Landslide Susceptibility Modeling and Mapping: A Comparison of Frequency Ratio and Decision Tree Models

Landslides constitute one of the most damaging natural hazards in mountainous regions worldwide, and the Himalayas are particularly vulnerable due to their steep topography, complex geology, and intense monsoonal rainfall. This study develops a landslide susceptibility map for a part of Uttarakhand, India, using two comparatively simple yet robust modelling approaches—the bivariate Frequency Ratio (FR) method and the Decision Tree (DT) machine learning algorithm.
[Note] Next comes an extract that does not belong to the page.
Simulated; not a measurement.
{"title": "Ti dissolved in tetragonal Mo₂N", "series": ["Guests in tetragonal Mo₂N, between the sites", "Guests in tetragonal Mo₂N, on the Mo site", "Ti in conducting nitrides, between the sites", "Ti in conducting nitrides, on a metal's site"], "method": "Plane-wave PAW DFT in our DFT code, in a neutral periodic cell of the ideal crystal, of fixed size, at 0 K, with no zero-point energy or spin–orbit coupling. The learned potential PET-OMat-S 1.0 proposed starting structures, and gives none of the values. r²SCAN relaxed them with quicker settings: a 2×2×2 k-mesh, a smearing of 0.2 eV, coarser grids, larger cores for a host's late metals, and plane waves that fade out around 390 eV. r²SCAN's energies are single points at those structures, on a 6×6×6 mesh (interpolated from a coarser one) with that cutoff at 510 eV and a search for lower electronic and magnetic states, and are extrapolated from a smearing of 0.1 eV to none. PBEsol, RPBE and optB86b-vdW gave single points on the coarse mesh, with spin only where r²SCAN has moments and with those structures stretched to each one's own lattice, and take r²SCAN's correction for the mesh.", "definitions": "A solution energy is that of putting one guest atom in the crystal, and is positive where that costs energy. The guest comes from hexagonal close-packed Ti. A removed host atom goes to a reservoir at either of two limits. Each is where the host meets that pure element (body-centred cubic Mo; N₂ gas) or, if that comes first, where the other element's vacancies cost nothing. Each method has its own limits, which are named as in r²SCAN. These are outer bounds, which ignore antisites, the host's other compounds and any that the guest would form. A relaxation volume is by how much the defect would swell a free crystal, from the cell's pressure. The strain energy is roughly what that swelling would take off the solution energy, and hasn't been taken off. A route's highest saddle includes the making of any vacancy, and so is its activation energy in equilibrium, along its easiest direction. Routes and sites that aren't listed aren't compared, and may be lower.", "known_errors": "These solution energies haven't been checked against measurements. Interstitials' barriers in compounds haven't been checked against measurements. In compounds, activation energies were on average 51% off the measured ones, and 9 of 10 were too high. That misses our mark for the values. In tests, a final mesh 1.6 times as dense moved 9 solution energies by 0.03 eV on average (0.9% of their size, and 0.06 eV at most). Cells of twice the size moved 15 solution energies by 0.05 eV on average (1.4% of their size, and 0.19 eV at most). VASP in our DFT code's place moved 9 solution energies by 0.01 eV on average (0.3% of their size, and 0.03 eV at most).", "doubts": ["This order of the N atoms may not be the lowest. With no guest, moving one to an empty site gained 0.33 eV in r²SCAN (in VASP, on a coarse mesh), so a form in which an N has moved can include some of the crystal's own gain.", "Some of these results are doubtful; see the notes after them."], "host": {"name": "tetragonal Mo₂N", "structure": "β-Mo₂N type, which is rock salt with ordered vacancies on half the nitrogen sites", "space_group": "I4_1/amd (141)", "r²SCAN lattice constants, Å": [4.254, 4.254, 7.929], "r²SCAN bulk modulus, GPa": 318, "supercell": "96 sites, at least 11.63 Å from their images", "formation energy, eV per atom": {"r²SCAN": -0.32, "PBEsol": -0.41, "RPBE": -0.14, "optB86b-vdW": -0.39}, "r²SCAN mean Bader charges, e": {"Mo": 0.79, "N": -1.57}, "r²SCAN chemical potentials, in eV from the pure elements'": {"Mo-rich (where N vacancies cost nothing)": {"Mo": -0.34, "N": -0.27}, "N-rich (where Mo vacancies cost nothing)": {"Mo": -0.36, "N": -0.23}}}, "sites": {"on the Mo site": {"solution energy, eV": {"against pure Mo": {"r²SCAN": -2.5, "PBEsol": -2.23, "RPBE": -2.25, "optB86b-vdW": -2.29}, "Mo-rich (where N vacancies cost nothing)": {"r²SCAN": -2.84, "PBEsol": -2.55, "optB86b-vdW": -2.62}, "N-rich (where Mo vacancies cost nothing)": {"r²SCAN": -2.86, "PBEsol": -2.85, "optB86b-vdW": -2.88}}, "agreement": "r²SCAN, PBEsol, RPBE and optB86b-vdW put its value against pure Mo from -2.50 to -2.23 eV, a spread of 11% of r²SCAN's value.", "in r²SCAN": {"guest's nearest atoms' distances, Å": {"N": [2.01, 2.07, 2.07]}, "guest's Bader charge, e": 1.45, "guest's Bader volume, Å³": 9.6, "guest's moment, μB": 0.0, "relaxation volume, Å³": 0.3, "those distances in the perfect crystal, Å": {"N": [2.09, 2.13, 2.13]}, "guest's distance from the site, Å": 0.08, "largest move of a host atom, Å": 0.15, "strain energy of the fixed cell, eV": 0.0, "atoms around the guest (x y z from it, Å)": "N 0.00 0.00 2.01; N 0.00 2.07 -0.03; N 0.00 -2.07 -0.05; Mo 2.13 -0.01 1.93; Mo -2.13 -0.01 1.93; Mo 0.00 -2.16 2.03; Mo 2.23 -0.01 -1.96; Mo -2.23 -0.01 -1.96; Mo 0.00 2.15 2.06; Mo 0.00 -2.13 -2.13; Mo 0.00 2.13 -2.12; Mo 2.13 2.16 0.20; Mo -2.13 2.16 0.20; Mo 2.13 -2.17 0.20; Mo -2.13 -2.17 0.20"}}, "added, as an interstitial": {"solution energy, eV": {"r²SCAN": 4.52, "PBEsol": 4.61, "RPBE": 4.32, "optB86b-vdW": 4.39}, "agreement": "r²SCAN, PBEsol, RPBE and optB86b-vdW put it from 4.32 to 4.61 eV, a spread of 6% of r²SCAN's value.", "in r²SCAN": {"form": "The guest lies off the sites, 0.7 Å from the nearest. Empty or shared sites: Mo (0.7 Å from the guest), Mo (3.5 Å from the guest). An atom of Mo (2.3 Å from the guest) lies off the sites, 2.16 Å from an atom of N. An atom of Mo (4.2 Å from the guest) lies off the sites, 2.04 Å from an atom of N.", "guest's nearest atoms' distances, Å": {"N": [2.0, 2.08, 2.23], "Mo": [2.28, 2.45]}, "guest's Bader charge, e": 1.26, "guest's Bader volume, Å³": 8.7, "guest's moment, μB": 0.0, "relaxation volume, Å³": 19.6, "atoms around the guest (x y z from it, Å)": "N 0.55 -0.14 1.92; N 0.51 2.01 -0.18; N 0.60 -2.13 -0.30; Mo 2.02 -0.56 -0.90; Mo -1.67 -0.18 1.78; Mo -1.61 2.11 -0.23; Mo -1.64 -0.12 -2.25; Mo -1.57 -2.33 -0.16; Mo 0.59 2.01 1.89; Mo 0.54 -2.27 1.78; Mo 0.64 1.99 -2.27; Mo 2.67 -0.14 1.66; Mo 2.67 2.06 -0.23; Mo 0.55 -2.32 -2.43; N -1.51 2.00 -2.31", "strain energy of the fixed cell, eV": 0.33}}}, "compared": {"Mo-rich (where N vacancies cost nothing)": {"lowest of these sites": {"r²SCAN": "Mo site", "PBEsol": "Mo site", "optB86b-vdW": "Mo site"}, "each route's highest saddle over the guest on its lowest site, eV": {"as an interstitial": {"r²SCAN": 7.72, "PBEsol": 7.51, "optB86b-vdW": 7.34}, "by Mo vacancies": {"r²SCAN": 2.99, "PBEsol": 3.3, "optB86b-vdW": 3.2}}, "lowest of these routes": {"r²SCAN": "by Mo vacancies", "PBEsol": "by Mo vacancies", "optB86b-vdW": "by Mo vacancies"}}, "N-rich (where Mo vacancies cost nothing)": {"lowest of these sites": {"r²SCAN": "Mo site", "PBEsol": "Mo site", "optB86b-vdW": "Mo site"}, "each route's highest saddle over the guest on its lowest site, eV": {"as an interstitial": {"r²SCAN": 7.74, "PBEsol": 7.81, "optB86b-vdW": 7.59}, "by Mo vacancies": {"r²SCAN": 2.97, "PBEsol": 3.01, "optB86b-vdW": 2.95}}, "lowest of these routes": {"r²SCAN": "by Mo vacancies", "PBEsol": "by Mo vacancies", "optB86b-vdW": "by Mo vacancies"}}}, "notes_on_the_results": {"doubts": ["With the quicker settings the perfect supercell distorts by itself, and gains 0.18 eV. Its defects may distort it differently, so their energies are uncertain by about that much.", "In RPBE, unlike r²SCAN, this ideal crystal would gain by forming vacancies or its elements at any chemical potentials, so it has no values at the limits.", "In r²SCAN the guest and a vacancy on the Mo sites still repel by 0.33 eV when 4.98 Å apart. If that comes from the cell's size, that site's solution, binding and activation energies are off by up to as much.", "The route as an interstitial has doubts, which its own record lists.", "The route by Mo vacancies has doubts, which its own record lists."]}, "run_times": ["r²SCAN relaxation of the perfect supercell, in our DFT code (96 atoms): 57 s on 16 vCPUs (AMD EPYC).", "r²SCAN single points at the full cutoff, on the fine mesh with a search for lower electronic states, and on the coarse mesh, in our DFT code, 8 runs (96 to 97 atoms): 652 to 1,244 s each on 16 vCPUs (AMD EPYC).", "single points in PBEsol, RPBE, optB86b-vdW, in our DFT code, 3 runs (96 to 97 atoms): 130 to 623 s each on 8 vCPUs (AMD EPYC).", "relaxations of a reference crystal or molecule in each functional, in our DFT code, 8 runs (1 to 6 atoms): 6 to 93 s each on 8 vCPUs (AMD EPYC).", "a search for single sites' forms with the learned potential PET-OMat-S 1.0, which only proposes structures (96 atoms): 60 s on 4 vCPUs (AMD EPYC).", "r²SCAN relaxations of one site, in our DFT code (96 atoms): 249 s on 8 vCPUs (AMD EPYC).", "a search for forms and paths with the learned potential PET-OMat-S 1.0, which only proposes structures (97 atoms): 2,831 s on 8 vCPUs (AMD EPYC).", "a stretch of the search for the lowest path, which is many r²SCAN relaxations and elastic bands, in our DFT code, 6 runs (97 atoms): 3 to 3,227 s each on 16 vCPUs (AMD EPYC).", "single points in HSE06, in our DFT code (97 atoms): 1,073 s on 32 vCPUs (Intel Xeon)."]}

A total of ten conditioning factors representing the key topographical and geo-environmental characteristics of the region were used, and a landslide inventory of 104 events was compiled for model training and validation. Model performance was evaluated using multiple statistical measures, including PPV, NPV, Sensitivity, Specificity, MAE, RMSE, and AUC. The results indicate that the DT model significantly outperforms the FR method, achieving an AUC of 0.848 compared to 0.578 for FR. The novelty of the work lies in the systematic comparison of these two widely used yet contrasting approaches in a Himalayan setting, demonstrating that the DT model provides a more reliable and transferable framework for susceptibility assessment in regions dominated by shallow landslides. These findings highlight the potential of simple machine-learning models to offer accurate and practical tools for landslide management in data-scarce mountainous terrains.